> _PROBLEM TO SOLVE_: Return the entries below precisely, omitting nothing.

+--

formula & symmetry & system & functional & remark & result \\
\hline
ordered In₀.₂₅Ga₀.₇₅ & - & (100)-oriented film, film thickness ca. 8 Å, Miller indices {110} in the underlying tetragonal lattice, Pd substitution at the outermost Ga positions & r²SCAN & - & density of states within about 0.2 eV of the Fermi energy 0.389 states/eV per atom \\
Al₅MnRh₆(010) surface & Cmmm & 18.9 Å thin film & r²SCAN & - & density of states within about 0.2 eV of the Fermi energy 0.249 states/eV per atom; spin polarization around the Fermi energy 5.04 %; largest atomic spin magnetic moment 4.019 μB \\
ScGa2AlN4 & P-4m2 & neutral Sc vacancy, 32-atom cell & r²SCAN & - & mean radial displacement of the defect's first coordination shell (positive outward) 0.346 Å; displacement d_max of the most displaced host atom 0.353 Å \\
In₇Ir₃ & Im3̄m & Inᵢ×, 40-atom supercell & LDA (VWN) & doubtful & net magnetic moment of the simulation cell (spin only) 0.000 μB; largest atomic spin magnetic moment 0.000 μB \\
As₃Ga₅N₂ & C2 & Gaᵢ×, 30-atom supercell & HSE & - & computed max. energy gap near EF 0.331 eV; computed highest occupied to lowest unoccupied eigenvalue gap 0.000 eV \\
Ag₆Al & C2/m & - & GGA-PBEsol & - & density of states within about 0.2 eV of the Fermi energy 0.279 states/eV per atom; Hill shear modulus 30.81 GPa; Hill-averaged Young's modulus 85.10 GPa; polycrystalline Poisson's ratio ν (Hill average) 0.381; isotropic aggregate VP 4.057 km s⁻¹; vt (polycrystal) 1.778 km s⁻¹ \\
Ge₆Ru₇Sc₄ & Im3̄m & Ir_{Ru} (6-fold site), substituted fraction x = 1/14 & HSE & - & density of states within about 0.4 eV of the Fermi energy 0.488 states/eV per atom \\
SrSnO3 & Imma & P substituting for O (4-fold site), 2.78% P & GGA-PBEsol & - & net magnetic moment of the simulation cell (spin only) 1 μB; largest atomic spin magnetic moment 0.441 μB \\
Ag3SeF2 & Immm & - & HISS & - & density of states within about 0.4 eV of the Fermi energy 0.164 states/eV per atom \\
Al₃Cu₈Ru & P3m1 & Au_{Cu} (site 1 of 8), dopant: Au, 12.5% & r²SCAN & - & unit-cell parameter a 4.142 Å; c 10.36 Å; doped-site bond distance d_avg, averaged over the 14 nearest neighbours 2.790 Å; volumetric strain based on volume per atom 4.573 % \\
C₃SiTa₂W₂ & C2/m & - & r²SCAN & doubtful: it includes the strain energy of another functional's geometry & formation energy from the elements -0.06 eV atom⁻¹ \\
Co₂Ga₃Ni & P4/mmm & Cu_{Co}, substituted fraction x = 1/8 & HSE & doubtful: it includes the strain energy of another functional's geometry & substitutional energy 0.39 eV \\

Computed values

Within r2SCAN, an atomically thin sheet of MoSe4Ta (in-plane uniaxial ε = +2%, ⊥ shortest lattice translation) is found to have a mean density of states in a window of roughly ±0.2 eV centred on EF of 0.493 states/eV per atom, an energy relative to the unstrained structure of 3.870 meV atom⁻¹ and a σ2D (uniaxial, tensile positive) of 1.934 N/m.

Within PBEsol, AsB3P2 (space group P3m1, No. 156) is found to have a wavenumber of the lowest-lying optical phonon at the Brillouin zone centre (negative if imaginary) of 153.5 cm-1, an ε∞ (isotropic average) of 9.529, a static refractive index n(0) averaged over directions of 3.087 and a double refraction (ne − no) of 0.015.

Within PBE, ordered AlP0.5Sb0.5 (space group R3m, No. 160) (external pressure of 0.5 GPa) is found to have a wavenumber of the lowest-lying optical phonon at the Brillouin zone centre (negative if imaginary) of 73.77 cm-1.

Within PBE, titanium (space group Im-3m, No. 229) is found to have a mean density of states in a window of roughly ±0.2 eV centred on EF of 2.317 states/eV per atom and a ⟨vF⟩ of 2.960 10⁵ m/s.

Al4PAs2Sb (space group Pm) (+0.8% uniaxial strain along [001]) was studied in LDA (remark: doubtful), where its electron effective mass equals 0.25 m0.

Within Stillinger-Weber (force field), a sheet of WTe2 (remark: without LO-TO splitting) is found to have a highest optical phonon frequency at Γ of 264 cm-1.

Within HSE06, ordered Hf0.5Zr0.5SiO4 (space group Pmmm, No. 47) is found to have a calculated minimum direct band gap of 3.606 eV.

+--

> _ANSWER TO THIS TASK_:
formula & symmetry & system & functional & remark & result \\
\hline
ordered In₀.₂₅Ga₀.₇₅ & - & (100)-oriented film, film thickness ca. 8 Å, Miller indices {110} in the underlying tetragonal lattice, Pd substitution at the outermost Ga positions & r²SCAN & - & density of states within about 0.2 eV of the Fermi energy 0.389 states/eV per atom \\
Al₅MnRh₆(010) surface & Cmmm & 18.9 Å thin film & r²SCAN & - & density of states within about 0.2 eV of the Fermi energy 0.249 states/eV per atom; spin polarization around the Fermi energy 5.04 %; largest atomic spin magnetic moment 4.019 μB \\
ScGa2AlN4 & P-4m2 & neutral Sc vacancy, 32-atom cell & r²SCAN & - & mean radial displacement of the defect's first coordination shell (positive outward) 0.346 Å; displacement d_max of the most displaced host atom 0.353 Å \\
In₇Ir₃ & Im3̄m & Inᵢ×, 40-atom supercell & LDA (VWN) & doubtful & net magnetic moment of the simulation cell (spin only) 0.000 μB; largest atomic spin magnetic moment 0.000 μB \\
As₃Ga₅N₂ & C2 & Gaᵢ×, 30-atom supercell & HSE & - & computed max. energy gap near EF 0.331 eV; computed highest occupied to lowest unoccupied eigenvalue gap 0.000 eV \\
Ag₆Al & C2/m & - & GGA-PBEsol & - & density of states within about 0.2 eV of the Fermi energy 0.279 states/eV per atom; Hill shear modulus 30.81 GPa; Hill-averaged Young's modulus 85.10 GPa; polycrystalline Poisson's ratio ν (Hill average) 0.381; isotropic aggregate VP 4.057 km s⁻¹; vt (polycrystal) 1.778 km s⁻¹ \\
Ge₆Ru₇Sc₄ & Im3̄m & Ir_{Ru} (6-fold site), substituted fraction x = 1/14 & HSE & - & density of states within about 0.4 eV of the Fermi energy 0.488 states/eV per atom \\
SrSnO3 & Imma & P substituting for O (4-fold site), 2.78% P & GGA-PBEsol & - & net magnetic moment of the simulation cell (spin only) 1 μB; largest atomic spin magnetic moment 0.441 μB \\
Ag3SeF2 & Immm & - & HISS & - & density of states within about 0.4 eV of the Fermi energy 0.164 states/eV per atom \\
Al₃Cu₈Ru & P3m1 & Au_{Cu} (site 1 of 8), dopant: Au, 12.5% & r²SCAN & - & unit-cell parameter a 4.142 Å; c 10.36 Å; doped-site bond distance d_avg, averaged over the 14 nearest neighbours 2.790 Å; volumetric strain based on volume per atom 4.573 % \\
C₃SiTa₂W₂ & C2/m & - & r²SCAN & doubtful: it includes the strain energy of another functional's geometry & formation energy from the elements -0.06 eV atom⁻¹ \\
Co₂Ga₃Ni & P4/mmm & Cu_{Co}, substituted fraction x = 1/8 & HSE & doubtful: it includes the strain energy of another functional's geometry & substitutional energy 0.39 eV \\

Computed values

Within r2SCAN, an atomically thin sheet of MoSe4Ta (in-plane uniaxial ε = +2%, ⊥ shortest lattice translation) is found to have a mean density of states in a window of roughly ±0.2 eV centred on EF of 0.493 states/eV per atom, an energy relative to the unstrained structure of 3.870 meV atom⁻¹ and a σ2D (uniaxial, tensile positive) of 1.934 N/m.

Within PBEsol, AsB3P2 (space group P3m1, No. 156) is found to have a wavenumber of the lowest-lying optical phonon at the Brillouin zone centre (negative if imaginary) of 153.5 cm-1, an ε∞ (isotropic average) of 9.529, a static refractive index n(0) averaged over directions of 3.087 and a double refraction (ne − no) of 0.015.

Within PBE, ordered AlP0.5Sb0.5 (space group R3m, No. 160) (external pressure of 0.5 GPa) is found to have a wavenumber of the lowest-lying optical phonon at the Brillouin zone centre (negative if imaginary) of 73.77 cm-1.

Within PBE, titanium (space group Im-3m, No. 229) is found to have a mean density of states in a window of roughly ±0.2 eV centred on EF of 2.317 states/eV per atom and a ⟨vF⟩ of 2.960 10⁵ m/s.

Al4PAs2Sb (space group Pm) (+0.8% uniaxial strain along [001]) was studied in LDA (remark: doubtful), where its electron effective mass equals 0.25 m0.

Within Stillinger-Weber (force field), a sheet of WTe2 (remark: without LO-TO splitting) is found to have a highest optical phonon frequency at Γ of 264 cm-1.

Within HSE06, ordered Hf0.5Zr0.5SiO4 (space group Pmmm, No. 47) is found to have a calculated minimum direct band gap of 3.606 eV.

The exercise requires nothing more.